6. Provide a practice job interview. Job interviews intimidate most first-time job seekers. A practice interview in a low-risk environment is usually greatly appreciated and greatly enhances the job-seeker's likelihood of doing a real interview well. The young job seeker will often take straight talk from you about appearance, posture and language better than she will from a parent.
7. Provide them with questions to ask during interviews. Most inexperienced job seekers are painfully ill-equipped for an interview. They have no idea of what to say or ask. But if they do ask good questions, their chances of getting hired increase noticeably. Questions they can ask, but probably won't without a little help include: In your opinion, what makes this job important to the company? How will anyone know if the job is being done well or poorly? What are the consequences for the firm of the job getting done well or poorly? What made past occupants of the job successful at it? What made those that didn't do well at it fail? What are your biggest worries about this position?

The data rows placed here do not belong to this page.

| Formula | Symmetry | Theory | Bulk modulus [GPa] | experimental value |
|---|---|---|---|---|
| triclinic Li5NiNb6O18 | P1 | r2SCAN meta-GGA | 130 | - |
| TiWNi6 | Pmm2 | r2SCAN meta-GGA | 241 | - |
| orthorhombic KAgTe | Pnma | r2SCAN+rVV10 | 35 | - |
| BaLu2O4 | Cmcm | r2SCAN meta-GGA | 133 | - |
| triclinic ordered Zr3Ge0.0625Si0.9375 | P1 | r2SCAN meta-GGA | 117 | - |
| monoclinic ordered Hf0.2Ti0.8Te2 | C2/m | r2SCAN+rVV10 | 30 | - |
| cubic Ti2WIn | Fm-3m | r2SCAN meta-GGA | 159 | - |
| orthorhombic BaPdS2 | Cmcm | r2SCAN meta-GGA | 45 | - |
| cubic Lu2CdSe4 | Fd-3m | r2SCAN+rVV10 | 63 | - |
| CaScNi | Cmcm | r2SCAN meta-GGA | 41 | - |
| Tb3P2S | Immm | r2SCAN+rVV10 | 98 | - |
| hexagonal Os3Rh | P-6m2 | r2SCAN meta-GGA | 384 | - |
| rhombohedral Co2Cu3 | R-3m | r2SCAN meta-GGA | 177 | - |
| orthorhombic YMoN3 | Pna21 | r2SCAN meta-GGA | 168 | - |
| BaBi3 | Pm-3m | r2SCAN meta-GGA | 42 | - |
| tetragonal Cs5Hg19 | I4/m | r2SCAN+rVV10 | 22 | - |
| Sc5SnS4 | C2/m | r2SCAN meta-GGA | 90 | - |
| trigonal Ba3MnNb2O9 | P-3m1 | r2SCAN+U | 143 | - |
| trigonal LaGaSn | P3m1 | r2SCAN+rVV10 | 64 | - |
| orthorhombic Ta4BTe8 | Pbam | r2SCAN+rVV10 | 29 | - |
| tetragonal Ni8Ge | I4/mmm | r2SCAN meta-GGA | 211 | - |
| cubic CaYRuH6 | F-43m | r2SCAN meta-GGA | 77 | - |
| triclinic Hg8Zn3FeTe12 | P1 | r2SCAN+rVV10 | 46 | - |
| CaF2-type CoSi2 | - | r2SCAN meta-GGA | 198 | CoSi2 (Fm-3m): bulk modulus 158 GPa (298 K, 660 A film on Si(100), from fitted C11 and C12, Brillouin scattering) |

8. Coach them on follow-up to an interview. Most have no clue about how to follow up after an interview. They don't know what to put in a letter thanking the prospective employer for the opportunity to meet. They don't know how or how often to follow up by phone. Guidance here can make the difference between getting an offer and not getting one.

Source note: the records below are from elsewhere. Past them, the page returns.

{"formula": "Y3Fe2B2N3", "sg": "I4/mmm", "xc": "DFT-PBEsol", "bulk modulus B0 [GPa]": 198}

First-principles data

LuSbI6 [C2, no. 5] by r²SCAN+D3(BJ) → electron effective mass 1.06 m₀
CaMg2P2 [P-3m1, no. 164], -1.2% uniaxial strain along [0001] by GGA-PBEsol → V/N 21 Å³ per atom
LiAgZnGeTe4 [I-4, no. 82] by GGA-PBEsol → polycrystalline transverse sound velocity 1.592 km s⁻¹, Debye temperature from elastic wave velocities 172.9 K
Sr3CaMg2 [P4/mmm] by GGA-PBEsol → formation energy 0.0 eV/atom
Zn4Ag4Ge [I4/mmm, no. 139] by GGA-PBEsol → V/N 16 Å³ per atom
Mg5Y3 [I4/mmm, no. 139] by PET-OMAD-S (machine-learned potential) → VRH shear modulus G 19.00 GPa, VRH-averaged elastic modulus E 49.11 GPa, second-order elastic constant C11 78.53 GPa, second-order elastic constant C12 2.73 GPa, second-order elastic constant C13 36.38 GPa, second-order elastic constant C33 46.42 GPa
ScMoCr4 [F-43m] by r²SCAN → minimum optical phonon frequency ω_min at the Γ point (imaginary modes negative) 187.7 1/cm
ordered Zn0.8Hg0.2S [R3m, no. 160] by GW (G0W0 from r²SCAN) → calculated energy band gap 1.9 eV
WSSe [P3m1] by GFN1-xTB (tight binding) (remark: doubtful: it relaxed to a cell whose proportions differ from the given one's by over 8%; without LO-TO splitting) → ω_max(Γ) 442 1/cm; vs expt.: WSSe (P3m1): highest zone-centre phonon = 422 cm⁻¹ (film, 1 layer, 10 K, Raman)
CaPt2SiGe [I4mm] by HISS → N(E) within ~0.2 eV of E_F 0.389 states/eV per atom
Y5Sc3O4 [C2] by r²SCAN+D3(BJ)-ATM → V/N 18 Å³ per atom
Ru2NiGa [P4/mmm] by PET-OMat-S (machine-learned potential) → bulk modulus 223 GPa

9. Hire them. Give them a summer job or part time job. If they are a good fit for your firm, give them a job.
10. Be tolerant if they don't follow up with you. Chances are about fifty-fifty that the young person you help will remember to let you know when they land a job or thank you for the help you gave. Remember that they are young. The parent will be mortified to find out that the child hasn't called you. Putting the parent at ease by saying that you aren't troubled by the child's breech of etiquette is a part of the help you are giving.
And after the kid gets a job, let the parents know how delightful their child is. We all love to hear that about our children and all worry, often needlessly, that the sullen face they may put on at home gets carried into the marketplace.